According to the Circe overview, on which island does Odysseus land?

▶ _Study text_

◆ ◆ ◆ ◆ ◆ ◆ ◆

Why it’s essential

Imbued with the golden warmth of Perdita Weeks's voice, Madeline Miller's rich, remarkably human depiction of Circe rivals the deepest of literature’s great characters.

Featured in The Top 100 Audible Essentials, Fiction.

What is Circe about?

A complex and nuanced retelling of ancient myths, Circe is the story of the titular goddess, daughter of the sun god Helios and the sea nymph Perse. In Greek mythology, Circe is best known for her role in The Odyssey. When Odysseus lands on the island of Aiaia, where she lives as sorceress, she turns his men into pigs and keeps them captive for a year. Madeline Miller's reimagining is a breathtaking character study that follows Circe from her childhood among the gods through her exile to Aiaia, where she slowly grows into herself.

◆ ◆ ◆ ◆ ◆ ◆ ◆

▶ _Supplied material_
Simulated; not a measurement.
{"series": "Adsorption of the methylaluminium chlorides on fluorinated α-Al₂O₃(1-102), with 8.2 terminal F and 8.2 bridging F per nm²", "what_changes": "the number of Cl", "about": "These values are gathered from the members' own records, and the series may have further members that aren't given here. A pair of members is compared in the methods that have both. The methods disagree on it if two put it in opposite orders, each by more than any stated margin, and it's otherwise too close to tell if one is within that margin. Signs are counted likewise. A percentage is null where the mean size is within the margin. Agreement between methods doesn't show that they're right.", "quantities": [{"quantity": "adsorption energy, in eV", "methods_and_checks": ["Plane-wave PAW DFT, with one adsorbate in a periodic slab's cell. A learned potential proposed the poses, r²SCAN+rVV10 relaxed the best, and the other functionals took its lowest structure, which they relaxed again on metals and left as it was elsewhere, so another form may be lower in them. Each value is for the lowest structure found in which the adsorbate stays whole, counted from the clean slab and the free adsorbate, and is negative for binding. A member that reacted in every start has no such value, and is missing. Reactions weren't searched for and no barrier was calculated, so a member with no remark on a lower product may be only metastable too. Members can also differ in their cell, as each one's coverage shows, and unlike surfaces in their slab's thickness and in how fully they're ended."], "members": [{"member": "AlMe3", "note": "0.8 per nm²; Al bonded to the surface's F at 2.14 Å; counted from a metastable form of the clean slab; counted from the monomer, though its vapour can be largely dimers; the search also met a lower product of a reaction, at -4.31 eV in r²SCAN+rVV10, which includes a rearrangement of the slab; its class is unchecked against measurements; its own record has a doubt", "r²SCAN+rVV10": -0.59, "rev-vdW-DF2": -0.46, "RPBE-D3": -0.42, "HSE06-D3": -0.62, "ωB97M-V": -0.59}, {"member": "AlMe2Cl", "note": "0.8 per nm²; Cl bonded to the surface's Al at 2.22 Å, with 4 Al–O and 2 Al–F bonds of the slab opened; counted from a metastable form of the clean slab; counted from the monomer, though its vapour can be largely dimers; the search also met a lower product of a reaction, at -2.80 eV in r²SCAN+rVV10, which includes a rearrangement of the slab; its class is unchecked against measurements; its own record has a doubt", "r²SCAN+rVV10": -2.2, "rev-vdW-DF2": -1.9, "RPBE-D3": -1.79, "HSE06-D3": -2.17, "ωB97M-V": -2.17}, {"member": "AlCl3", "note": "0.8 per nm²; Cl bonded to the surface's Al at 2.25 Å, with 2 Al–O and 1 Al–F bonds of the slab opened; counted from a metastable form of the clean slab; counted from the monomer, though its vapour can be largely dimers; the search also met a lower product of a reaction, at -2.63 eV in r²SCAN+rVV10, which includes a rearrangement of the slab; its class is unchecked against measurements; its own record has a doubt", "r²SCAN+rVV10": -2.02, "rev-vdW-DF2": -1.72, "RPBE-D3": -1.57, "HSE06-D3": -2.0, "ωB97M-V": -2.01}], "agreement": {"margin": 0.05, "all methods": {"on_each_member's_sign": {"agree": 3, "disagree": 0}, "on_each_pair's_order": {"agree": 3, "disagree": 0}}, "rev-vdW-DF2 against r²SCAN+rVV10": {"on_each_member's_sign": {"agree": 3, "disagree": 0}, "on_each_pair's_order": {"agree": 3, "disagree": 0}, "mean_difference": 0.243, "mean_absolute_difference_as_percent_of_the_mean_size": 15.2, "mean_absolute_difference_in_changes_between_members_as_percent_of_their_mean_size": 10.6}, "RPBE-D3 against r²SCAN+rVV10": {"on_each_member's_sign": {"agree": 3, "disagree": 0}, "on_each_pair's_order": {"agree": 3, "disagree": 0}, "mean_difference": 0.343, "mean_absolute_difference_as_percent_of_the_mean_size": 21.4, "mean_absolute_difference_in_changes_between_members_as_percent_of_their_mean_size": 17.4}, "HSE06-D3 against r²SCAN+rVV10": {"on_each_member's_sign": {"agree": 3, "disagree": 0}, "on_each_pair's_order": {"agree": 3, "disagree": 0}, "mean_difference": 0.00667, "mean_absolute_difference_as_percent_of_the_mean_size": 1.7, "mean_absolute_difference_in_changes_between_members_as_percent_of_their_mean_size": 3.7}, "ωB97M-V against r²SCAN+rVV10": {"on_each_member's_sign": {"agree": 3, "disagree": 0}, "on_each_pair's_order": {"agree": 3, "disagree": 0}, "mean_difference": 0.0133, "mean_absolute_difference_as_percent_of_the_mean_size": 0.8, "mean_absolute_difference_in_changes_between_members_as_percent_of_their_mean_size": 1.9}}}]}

◆ ◆ ◆ ◆ ◆ ◆ ◆

▶ _Expected output_
Aiaia